• About this task: Decide whether each statement below agrees with the text on the PCAOB and China. Answer yes or no for each, and quote the words of the text that decide it. (a) Doty's optimism about an agreement to inspect audit firms in China appeared in his published speech. (b) The enforcement order against the Chinese firms of the Big Four concerned a failure to produce subpoenaed documents. (c) No earlier PCAOB chairman held the post longer than Doty's tenure.

• Page extract:
Last and still open is the question what to make of PCAOB chairman Doty’s bravura assertion before the SEC, in his remarks but not in his published speech, that, “Based on recent discussions, I am also optimistic that we will be able, during 2014, to sign a long-sought agreement to inspect the audit work of PCAOB-registered firms based in China.”
There may be those so beguiled by Doty’s melodious Texas accent and handsome career gravitas as to believe that this remarkable hostage to fortune amounts to credible likelihood of PCAOB inspection of audit firms in China. They are entitled to their views -- and the maneuvering after the SEC Administrative Law Judge’s enforcement order of January 22 against the Chinese firms of the Big Four for failure to produce subpoenaed documents is at least not inconsistent.
But over a decade into the PCAOB’s shut-out from China, Chairman Doty’s actual record of diplomatic accomplishment – contrasted with the bravado of his speech in the friendliest possible home-court setting – deservedly recalls Winston Churchill’s description of Clement Attlee, as “a sheep in sheep’s clothing.”
This is especially true as Doty heads into his fourth year as agency chairman – a tenure not exceeded by any of his predecessors – making it a good prediction that he will be either gone or going by the time of next year’s SEC budget party, leaving his successor to hold the poisoned chalice of a still-pending Chinese impasse.
And that’s especially the case, when recalling that the Chinese approach to negotiations – reflected in Zhou Enlai’s long-view perspective as to the impact of the French Revolution[1] – “too early to say” – is measured not in the tenure of American functionaries but over eras of celestial duration.

• Recorded information:
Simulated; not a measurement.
{"formula": "La6Ge2AsSe3", "space_group": "C2/m", "property": "optical response and colour of a metal", "method": {"name": "r²SCAN+rVV10", "program": "dft", "known_error": "In our tests on 21 metals, its reflectance near 633 nm missed the measured one by 4 percentage points in the median, but by 19 to 28 in copper, TiN and AuAl₂, and in an earlier test by 38 in VN."}, "notes": ["The spectrum is that of independent particles, without local fields or spin–orbit coupling. The free electrons' damping isn't calculated, but taken as 0.1 eV. The transitions between bands are smeared by 0.1 eV, and their lifetimes, which would smooth peaks and dips, are left out.", "A reflectance is a flat surface's at normal incidence, and the colour is that of its mirror reflection in daylight. They and ε are means over polarisations. The film is free-standing and has that mean ε, and the sunlight is AM1.5G. The sphere is far smaller than the wavelength, and a value for a range is a mean over photon energy. The dip is the lowest clear local minimum from 390 to 750 nm, and its place is only rough.", "r²SCAN+rVV10 misplaces the f levels of La, so the transitions from or to them are unreliable.", "The lowest plasmon is taken as the first energy at which ε₁ rises through zero with an ε₂ under 2, or under 5 if that zero is sharp. The strongest peak of energy loss can lie far higher. Over 8 eV ε₁ often grazes zero, so the plasmon can be many eV wide, and another zero could have counted. Its energy hasn't been tested against measurement."], "values": {"unscreened_plasma_energy_of_free_electrons_eV": 2.76, "least_unscreened_plasma_energy_over_polarisations_eV": 2.68, "polarisation_of_plasmon_and_onset": "none, as they are those of the mean ε", "lowest_plasmon_eV": 11.93, "interband_onset_eV": null, "reflectance_percent": {"450 nm": 32, "550 nm": 28, "633 nm": 29, "650 nm": 29}, "permittivity_at_633_nm": {"ε1": 5.6, "ε2": 6.5}, "dip_in_reflectance": {"wavelength_nm": 600, "reflectance_percent": 28}, "interband_ε2": {"0.5 eV": 0.97, "0.75 eV": 2.8, "1 eV": 7.2, "1.25 eV": 8.9, "1.5 eV": 8.8, "2 eV": 6.2, "3 eV": 7.7, "5 eV": 7.8}, "colour_CIELAB": {"L*": 61, "a*": 1, "b*": -5, "C*": 5}, "sunlight_absorbed_by_an_opaque_piece_percent": 67, "daylight_through_a_10_nm_film_percent": 52, "width_of_hyperbolic_range_eV": 0.0, "absorption_of_a_small_sphere_in_water_um2_per_um3": {"400 to 700 nm": 13, "700 to 1350 nm": 7.1}, "mean_interband_ε2_from_800_to_2500_nm": 6.0}, "structure": {"cell": {"a": 19.026, "b": 4.369, "c": 8.728, "beta": 103.16}, "sites": [["La", "4i", 0.1652, 0, 0.09], ["La", "4i", 0.169, 0, 0.5777], ["La", "4i", 0.4969, 0, 0.754], ["Ge", "4i", 0.3343, 0, 0.6687], ["As", "2a", 0, 0, 0], ["Se", "2c", 0, 0, 0.5], ["Se", "4i", 0.3343, 0, 0.1662]], "relaxed_in": "r²SCAN+rVV10", "starting_structure": "a calculated one from the Alexandria database"}, "ground_state": {"method": "r²SCAN+rVV10", "program": "dft", "energy_above_hull_meV_per_atom": 0, "magnetic_order": "none"}, "notes_on_the_results": {"notes": ["The free electrons' plasma energy is 2.76 eV (2.8 along b, 2.8 at 23° from c and 2.7 at 10° from a). The mean ε₁ first rises through zero at 0.70 eV, but with an ε₂ of 4.4 that is too damped to count as a plasmon. With such a loss a zero counts only if its width is under a fifth of its energy, and this one's width is 0.17 eV, which depends on the assumed damping. The lowest zero that is sharp, or has little loss, is the plasmon at 11.93 eV.", "Up to 8 eV, the mean ε₂ of the transitions between bands has local peaks of 8.9 at 1.4 eV, 8.1 at 2.8 eV, 8.4 at 4.4 eV and 7.8 at 6.8 eV. It is already over 1 at 0.3 eV, the lowest energy that is looked at, so no onset is given. A clear window, in which it stays under 1 just above the plasmon, is looked for only where the plasmon lies under 5 eV.", "At 633 nm, depending on the polarisation, the reflectance runs from 27 to 30%, a contrast of 3 points.", "Between 0.5 and 5 eV, a small sphere of it in water absorbs with its most prominent peak at 0.65 eV, where its cross-section for each volume is 16 μm² per μm³ and ε is −3.7 + 3.2i for the polarisation that absorbs most. By 5 eV that cross-section has risen further, to 41. The sphere's plasmon needs ε₁ near −3.5 and a small ε₂.", "From 6.52 eV to 7.00 eV, ε₁ is negative for one polarisation and positive for another, and that is the widest of several such stretches. But to count as hyperbolic it has to be larger in size than ε₂ in both, and no such range is 0.05 eV wide. Within that stretch it comes nearest at 6.76 eV, where ε is −1.1 + 7.6i along b and 1.2 + 8.0i at 35° from a."]}, "run_times": {"this_property": ["r²SCAN+rVV10 single point with independent-particle optics (12 atoms, 200 k-points, 100-point k-mesh for the optics, 248 bands, k·p interpolation between the k-points): 1.8 min on 16 vCPUs (AMD EPYC)."]}}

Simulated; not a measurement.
{"formula": "Sr4Mo3O10", "space_group": "Immm", "property": "orbital make-up of the electronic states", "method": {"name": "r²SCAN+U (U = 2.7 eV on Mo), with Löwdin's projections of the states", "program": "our DFT code", "known_error": "In our tests on eleven compounds of Cr to Ni, VASP's U, which acts on other orbitals than our DFT code's, gave the d states 1 to 9 points more of the valence edge, in one made the lowest empty state another band's, and moved the d states' centre up by up to 0.4 eV and the anion's p down by up to 0.6 in the five where those were compared, while another choice of orbitals often changes a share by 10 to 60% of itself."}, "notes": ["Our DFT code projects the states on free atoms' orbitals, made orthogonal by Löwdin's method, and our own script averages over energy, so counts and shares are approximate.", "A shell's centre is the mean energy of the middle 80% of its filled states, over all its element's atoms, and its marks are the means around their 10% and 90% points. Its count includes its share of the bonds, so a formally empty shell has one too.", "What a shell has below the lowest energy that is counted, as in the 2s bands of N, O and F, is left out, so its count can be short.", "Energies are from the Fermi level, and states are counted down to −12 eV. A shell may have gaps between its marks, so its centre is a mean and needn't be a level. Weight in a distant band can pull a mark far out, and the centre too.", "The U lowers the filled states of the shell that it acts on and raises the empty ones, so these figures depend on its size.", "Densities of states are of both spins, and are converged to about 5%, except beside narrow peaks and in dips. Those at the Fermi level are averaged over about 0.1 eV, so beside a steep edge they take in its tail.", "The rest of the states lies in shells that aren't named, such as most elements' outer s, or in no orbital, as between the atoms. Most metals' empty p shells aren't projected on, so their neighbours' counts and shares take in part of that weight.", "The empty d shell of Sr is projected on for the shares, and not for the counts.", "The d shell of Sr is wide enough to take in part of the neighbours' states, so its weight at the Fermi level can be too high.", "The remaining notes are on the crystal's structure and ground state.", "r²SCAN+U can choose the wrong magnetic order, or give one to a crystal that really has none.", "With a U, an order of the d orbitals can distort a crystal far more than it really does."], "caution": "The crystal's structure or ground state is in some doubt; see the notes after the results.", "values": {"filled_shells": {"Mo 4d": {"electrons_per_atom": 3.9, "centre_eV": -4.46, "lower_mark_eV": -7.1, "upper_mark_eV": -0.5}, "O 2p": {"electrons_per_atom": 5.1, "centre_eV": -4.41, "lower_mark_eV": -6.7, "upper_mark_eV": -2.5}}, "states_at_the_fermi_level_per_eV_per_atom": 0.12, "mean_states_per_eV_per_atom_in_ranges_from_the_fermi_level": {"−1.5 to 0 eV": 0.24, "−0.3 to 0 eV": 0.16, "0 to 0.3 eV": 0.12, "0 to 1.5 eV": 0.12}, "shares_at_the_fermi_level_percent": {"Mo 4d": 63, "O 2p": 30, "Sr 4d": 4, "the rest": 3}, "states_at_the_fermi_level_per_eV_per_atom_of_its_element": {"Sr 4d": 0.018, "Mo 4d": 0.42, "O 2p": 0.06}}, "structure": {"cell": {"a": 3.901, "b": 4.053, "c": 28.985}, "sites": [["Sr", "4i", 0, 0, 0.2955], ["Sr", "4i", 0, 0, 0.4299], ["Mo", "2a", 0, 0, 0], ["Mo", "4i", 0, 0, 0.1411], ["O", "2b", 0, 0.5, 0.5], ["O", "2d", 0.5, 0, 0.5], ["O", "4i", 0, 0, 0.0701], ["O", "4i", 0, 0, 0.2121], ["O", "4j", 0.5, 0, 0.1403], ["O", "4j", 0.5, 0, 0.3598]], "relaxed_in": "r²SCAN+U (U = 2.7 eV on Mo)", "starting_structure": "a calculated one from the Alexandria database"}, "ground_state": {"method": "r²SCAN+U", "program": "our DFT code", "energy_above_hull_meV_per_atom": 26, "magnetic_order": "antiferromagnetic", "kind_of_order_is_decided_in_this_method": false}, "notes_on_the_results": {"notes": ["Within 1.5 eV of the Fermi level the density of states, per eV and atom and averaged over about 0.1 eV, is highest (0.47) at −0.60 eV. It stays above half of that from −0.88 to −0.28 eV. Unaveraged, it is under 0.002, as in a gap or a very light band, from about +1.27 to +1.62 eV.", "The remaining notes are on the crystal's structure and ground state.", "The crystal's relaxation began in space group I4/mmm with 17 atoms in the primitive cell, and didn't keep that symmetry.", "The crystal lies 26 meV per atom above another structure of this formula, one built by analogy with a form of Sr₄Zr₃O₁₀, in space group Pbca.", "The magnetic order is in doubt, since the runs that ranked the orders may have filled the orbitals differently.", "The electrons with a U may settle in several states, and this is the lowest that a search found in this cell.", "The crystal comes out as a metal with its U, which suits insulators: a U favours moments, and an order of charges or orbitals that would open a gap can be missed."]}, "run_times": {"this_property": ["Our DFT code, r²SCAN+U single point with density of states, 2 runs (34 atoms, 405 k-points, 2,312-point k-mesh for the density of states, spin-polarised): 11 to 12 min each on 16 vCPUs (AMD EPYC).", "Of these, the runs added for the analysis of the shells (methods run: r²SCAN+U) used 3.3 vCPU-hours.", "Of these, the runs added for the analysis of the Fermi level (methods run: r²SCAN+U) used 3.0 vCPU-hours.", "A calculation may also rest on runs that weren't added for it."]}}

• Result of this task:
(a) No: "in his remarks but not in his published speech"
(b) Yes: "for failure to produce subpoenaed documents"
(c) Yes: "a tenure not exceeded by any of his predecessors"